Thu 23rd February 2017


Pete

/incoming/mtbread.jpgBrooklyn's Mountain God's harmonisation of doom and psyche is something to behold. While you can pick out the occasional simile in style and formula, Mountain God have constructed something compellingly different.

The trippy effects largely come across as though a wind across an icy wilderland, flowing and howling past your frostbitten ears. It transports the album to far off, barren lands, guiding your imagination there. The vocals add to this sense, flipping between whispered accompaniment and otherworldly, almost black metal gargle, as if transmitted through a portal from another planet. Within the eleven minutes of Nazca Lines, the leaden doom progresses slowly, never crushingly heavy, yet the unease created leaves you just as shaken by the experience. The passing into the second half is manipulated with grand, luscious advancement. Touches of Ufomammut's spaced ambient sludge, reminders of Rwake's ability to create menace without necessarily resorting to the amp shattering tones of their peers, a mysticism clouding the music.

The tracks, particularly from then on, never follow standard structures, vocals appearing inconsistently or not at all, long passages of heavily synth input atmospherics direct the travel. Occasionally there's purer moments of psychedelic experimentation, yet where flowers should grow, an ugliness blossoms with the bassy grimy rumble and hurtful spite of the vocals. There's a soundtrack quality to moments, particularly on Junglenaut, while the closing Hymn to Nothing brings it all together, the slightly off kilter approach to form and structure, that blend of majesty and despair, a mentality somewhere between those of Harvey Milk and Yob, without this sounding like either.

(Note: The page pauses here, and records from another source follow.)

DFT results

R8 Ge by PW91 (remark: doubtful: it includes the strain energy of another functional's geometry) → relative energy ΔE vs. the lonsdaleite-type polymorph 128.7 meV per atom
c-Si by DFT (PBE) → relative energy ΔE vs. the lonsdaleite-type polymorph -11.36 meV per atom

{"formula": "Ir", "sg": "Fm3̄m", "case": "freestanding 0.68 nm (110) film, 5 atomic layers thick, top surface covered by an ordered hydrogen overlayer at 9.5 atoms nm⁻², T = 300 K, current ∥ [001]", "xc": "r²SCAN", "remark": "not checked against measurements; magnetic here, unlike the bulk, perhaps spuriously; functionals differ widely on its moments", "G_ball/W [G₀/nm]": 9.83, "conductance per unit cross-section in the ballistic limit [×10¹⁵ S/m²]": 1.12, "(G_bal/A)/(G_bal/A)_bulk": 0.553, "conductivity normalised by its bulk value at the same constant τ": 0.246, "percentage of ballistic conductance carried by majority-spin electrons [%]": 49, "ballistic conductance relative to the clean film along the same crystal direction": 0.861}
{"formula": "α-quartz SiO₂(0001) with 9.7 OH per nm², all in geminal Si(OH)2 pairs", "case": "etch step (*O)2Si(OH)2 + HF(g) + H2O(g) → (*O)SiF(OH)2 + *OH + H2O(g) (HF breaking the Si-O back bond, with H2O as the proton's relay), 1.44 nm² supercell", "xc": "ωB97M-V//r²SCAN+rVV10 with a CCSD(T) cluster correction", "remark": "not checked against measurements; a better way to the gas may need less", "E_des(product) [eV]": 0.55}
{"formula": "beta-Si₃N₄", "case": "Sb_Si, total magnetic moment 1 μB for q = 0 and 0 μB for q = -1, metastable configuration at q = 0", "xc": "HISS", "remark": "it has rearranged away from the named sites; one charge is never the lowest (negative U); such barriers missed their lab check, and real ones can be far lower", "Marcus hole-capture barrier, q = -1 [eV]": 0.38}
{"formula": "hydrogen-terminated Si(111) surface with one H atom bonded to each topmost Si", "case": "reaction Si-H* + BCl3 → Si-BCl2* + HCl (ligand exchange on a hydrogen-ended surface), cell area 1.15 nm²", "xc": "r²SCAN+rVV10", "remark": "not checked against measurements", "E_a (from the adsorbed state) [eV]": 1.57, "energy of the transition state with respect to the infinitely separated reactants [eV]": 1.33, "ΔE‡_rev (adsorbed products → TS) [eV]": 0.85, "overall energy barrier including desorption (largest rise from any state to a subsequent one) [eV]": 1.57}
{"formula": "hydroxyl-terminated α-Al₂O₃(0001) at a bridging OH coverage of 15.3 nm⁻²", "case": "surface Al atom (bonded to 5 O; 1.4 Å below the adsorbate-free surface's top heavy atom) beside intact adsorbed PF5, 0.73 nm⁻² coverage", "xc": "r²SCAN+rVV10", "remark": "at best metastable, as a reacted form is lower; a bond of the surface opens", "smallest bonded Al–O distance [Å]": 1.79, "largest bond length d(Al–O) [Å]": 1.90}
{"formula": "gaseous SiH(NH2)3", "case": "name: triaminosilane", "xc": "binary-encounter-Bethe (BEB) theory on Hartree-Fock orbitals with an ωB97M-V threshold", "remark": "not checked against measurements", "total electron-impact ionization cross section at 70 eV [Å²]": 10.9, "total electron-impact ionization cross section at 100 eV [Å²]": 10.7, "total electron-impact ionization cross section at 200 eV [Å²]": 8.52, "total electron-impact ionization cross section at 500 eV [Å²]": 5.02, "total electron-impact ionization cross section at 1000 eV [Å²]": 3.04}
{"formula": "reaction Ru(CH2CHCHCH2)(PhEt)* → Ru(cyclo[C(CHCH3)CHCHCHCHCH])(CH2CHCHCH2)* + H* on Ru(0001) precovered with 10.1 H per nm²", "case": "1.59 nm² cell, PhEt: ethylbenzene", "xc": "rev-vdW-DF2", "remark": "this method missed its lab check on clean surfaces' barriers; the search may have missed a lower arrangement of the layer", "forward barrier E_a,fwd, referenced to the adsorbed reactant [eV]": 0.46, "E_TS relative to the gas-phase reactant [eV]": -2.38, "transition-state energy relative to that on the clean surface, both referenced to the gas phase [eV]": 0.55}
{"formula": "AlY", "sg": "Pm3̄m", "case": "structure optimized with r2SCAN", "xc": "r²SCAN + SOC", "Fermi velocity averaged over the Fermi surface [×10⁵ m/s]": 6.64}
{"formula": "electron-impact cracking of TiF₃(NH₂) gas to TiF₂(NH₂)⁺ + F + 2e⁻", "xc": "r²SCAN-D4//ωB97X-D3(BJ)", "remark": "not checked against measurements", "thermochemical onset at 0 K [eV]": 13.90}
{"formula": "elementary step H₂O(ads) + I(ads) → HI(ads) + OH(ads) on θ-CuAl₂(001) with Al termination", "xc": "harmonic transition-state theory on rev-vdW-DF2", "remark": "this method missed its lab check on barriers", "log10 k_fwd (s⁻¹ per site, unit coverages) at 200 °C": 6.2, "log10 k_fwd (s⁻¹ per site, unit coverages) at 300 °C": 7.3, "log10 k_fwd (s⁻¹ per site, unit coverages) at 400 °C": 8.0, "log10 of the site-normalized backward rate constant in s⁻¹ at unit coverages, 300 °C": 10.4}
{"formula": "N on O's site in amorphous In-Zn oxide (In:Zn = 5:1)", "case": "at an O site originally bonded to Zn at 2.07 Å, In at 2.16 Å, In at 2.19 Å, In at 2.33 Å", "xc": "r²SCAN", "remark": "a learned potential made the glass; not checked against measurements, and a related check on crystals missed; a single hole may be bound too weakly; one site in one model; includes a lasting rearrangement of the glass", "donor level (0/+1) below E_c [eV]": -0.07, "donor level (0/+1) above E_v [eV]": 1.02}
{"formula": "pristine W(110)", "case": "reaction Mo(cht)(CO)3 → C10H7MoO3* + H* (by C-H scission; Mo(cht)(CO)3 = tricarbonyl(cycloheptatriene)molybdenum) at a full inhibitor layer of acetylacetone (enol) (bound by Hacac → C5H7O2* + ½ H2; 2.7 per nm²), surface cell area 1.48 nm²", "xc": "rev-vdW-DF2//r²SCAN+rVV10", "remark": "not checked against measurements; a product has no bond to the surface, and might desorb", "E(adsorbed products) − E(separated reactants) [eV]": -0.10}
{"formula": "formation of the PdI⁺/I⁻ ion pair in electron collisions with free PdI₂ molecules", "xc": "B2GP-PLYP-D3(BJ)//ωB97X-D3(BJ)", "remark": "not checked against measurements; a ground state's spin is unsure", "thermochemical onset at 0 K [eV]": 7.65}
{"formula": "a free-standing (210) film of 7 cation layers cut from antipolar orthorhombic (Pbca) HfO2", "case": "indexed on a 10.0 × 5.2 × 5.0 Å cell, bare", "xc": "r²SCAN+rVV10", "remark": "not checked against measurements", "mean cation q_Bader (cation layer 7 from the higher-E_vac face) [e]": 2.57}
{"formula": "gaseous MoOS", "case": "name: oxosulfidomolybdenum", "xc": "PBE0-D3(BJ)//ωB97X-D3(BJ)", "remark": "the singlet is spin-contaminated, so the true gap is probably about twice this", "electronic energy of the singlet state with respect to the triplet state [eV]": 0.26}
{"formula": "gaseous ReO(NH2)⁻", "case": "anion of: amidooxorhenium", "xc": "ωB97M-V//ωB97X-D3(BJ)", "remark": "a ground state's spin is unsure", "spin multiplicity of the ground state": 2}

An album that should leave you bewildered, in need of air and a reality reset - strangely doesn't. In some ways that's a shame, it should shake you to your middle, and entrap you within the world created so as the ending serves as release, but that feeling never arrives. But then maybe that's because there is a fractious calm it wills you into beneath all the nervous energies within. And that contrast is one I'll take away, an album I can't tell whether I'll revisit often at all, but one that I've fully lived the experience of being absorbed by, a unique adventure, which is always something that deserves to be lauded.